← Back to blog

6/28/2026

hama v1.6.0: alignments for ASR and P2G

Version 1.6.0 adds alignment outputs to two more modalities. G2P has always returned character-level alignments; now phoneme ASR can place each phoneme on a rough timeline, and P2G can point each output character back at the phoneme it came from. Existing outputs are unchanged, and the Python and TypeScript runtimes stay byte-for-byte identical.

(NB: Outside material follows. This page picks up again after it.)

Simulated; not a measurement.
{"material": "amorphous Zr₀.₇Sr₀.₃O₁.₇ on 4H-SiC", "family": "amorphous insulators on GaN and silicon carbide", "design": {"channel": "4H-SiC", "host": "Zr", "guest": "Sr", "share": 0.3, "nitrogen": 0}, "what": "one periodic stack of amorphous Zr₀.₇Sr₀.₃O₁.₇ and 4H-SiC(0001), with two interfaces", "formula": "Sr10Zr24C120H24O70Si120", "method": "Quenched from the melt with the learned potential PET-MAD, and partly relaxed in r²SCAN with the channel's inner planes held. The barriers use this stack's line-up, HSE06 edges for the channel, and dielectric-dependent PBE0 edges for the vibrating glass. The channel is two mirrored halves, whose backs are capped with hydrogen and face each other across a gap.", "check_against_measurements": {"summary": "Barriers for holes were compared with 18 photoemission values from three groups, mostly of simple oxides on GaN. A change of insulator within one group's values was 0.63 eV off, against 1.03 eV for predicting no change, but among the metal oxides alone it was hardly better than predicting no change. Barriers for electrons failed the same check (1.6 eV off, no better than no change), and oxynitrides, the interface's own dipole and the other properties are unchecked.", "properties": {"barrier for holes": {"bar": "missed, with an error in a change of 0.63 eV, where 0.5 was allowed and predicting no change gives 1.03", "least_change_taken_as_resolved": "0.65 eV"}}, "failed": {"barrier for electrons": "an error in a change of 1.63 eV, against a bar of 0.50 and 1.60 for predicting no change"}}, "known_limit": "Against 12 measured cases on GaN and SiC, ten of this method's conduction edges were within about 0.8 eV, as often high as low. MgO's was about 3 eV too low, and that of an oxide of Al and Ti 1.5 eV too high. So a change in the barrier for electrons between insulators was no better than predicting none.", "caveats": ["By our own rule, a cell is partly crystallised if its cations' strongest Bragg peak is over half a perfect crystal's. Glassy ones have 0.15 to 0.4 of it, and some lie between.", "The hybrid's gaps of these glasses can miss those of real films by about 2 eV either way. Silica's is 9.9 eV against a measured 8.9 (Afanas'ev and Stesmans, 2000), and MgO's barriers on GaN are 2.3 eV for holes and 0.1 for electrons, against a measured 1.2 and 2.8 (Supardan and colleagues, 2019)."], "quench_ps": 13.8, "partly_crystallised": false, "strongest_bragg_peak_of_the_cations": 0.298, "barriers_ev": {"electrons": 0.291, "holes": 2.381}, "r2scan_gap_at_one_k_point_ev": 2.644, "largest_force_left_ev_angstrom": 0.072, "structure_from_learned_potential": {"lattice_angstrom": [[9.228, 5.328, 0.0], [-9.228, 5.328, 0.0], [0.0, 0.0, 44.809]], "sites_fractional": [["Si", 0.9994, 0.499, 0.6114], ["Si", 0.1644, 0.8338, 0.6115], ["Si", 0.9988, 0.0016, 0.6104], ["Si",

  • ASR time spans: ASRModel.phoneme_spans(result) in Python and model.phonemeSpans(result) in TypeScript (plus the standalone ctc_phoneme_spans / ctcPhonemeSpans) return an approximate start/end time and frame range for every emitted phoneme, derived from the CTC frame alignment. CTC is peaky, so these are coarse acoustic spans rather than exact boundaries — useful for highlighting, scrubbing, or rough segmentation. It is pure post-processing: no model change.
  • P2G alignments: P2GResult.alignments maps each generated grapheme token back to the source phoneme it most attends to (the decoder's last-layer attention, captured during the cached greedy decode with no extra forward pass). The alignment is validated against PyTorch's own attention weights on a committed fixture, and the Python (native) and TypeScript (WASM) runtimes produce bit-identical results.
  • Performance, measured on a laptop CPU: G2P runs at roughly 10 ms per word, phoneme ASR at about 24x faster than real time, and P2G decodes around 1,500 tokens per second. Everything runs on-device — no servers, no onnxruntime.
  • Public APIs are unchanged; existing G2P / ASR / P2G code keeps working. Python hama and TypeScript hama-js are aligned on version 1.6.0.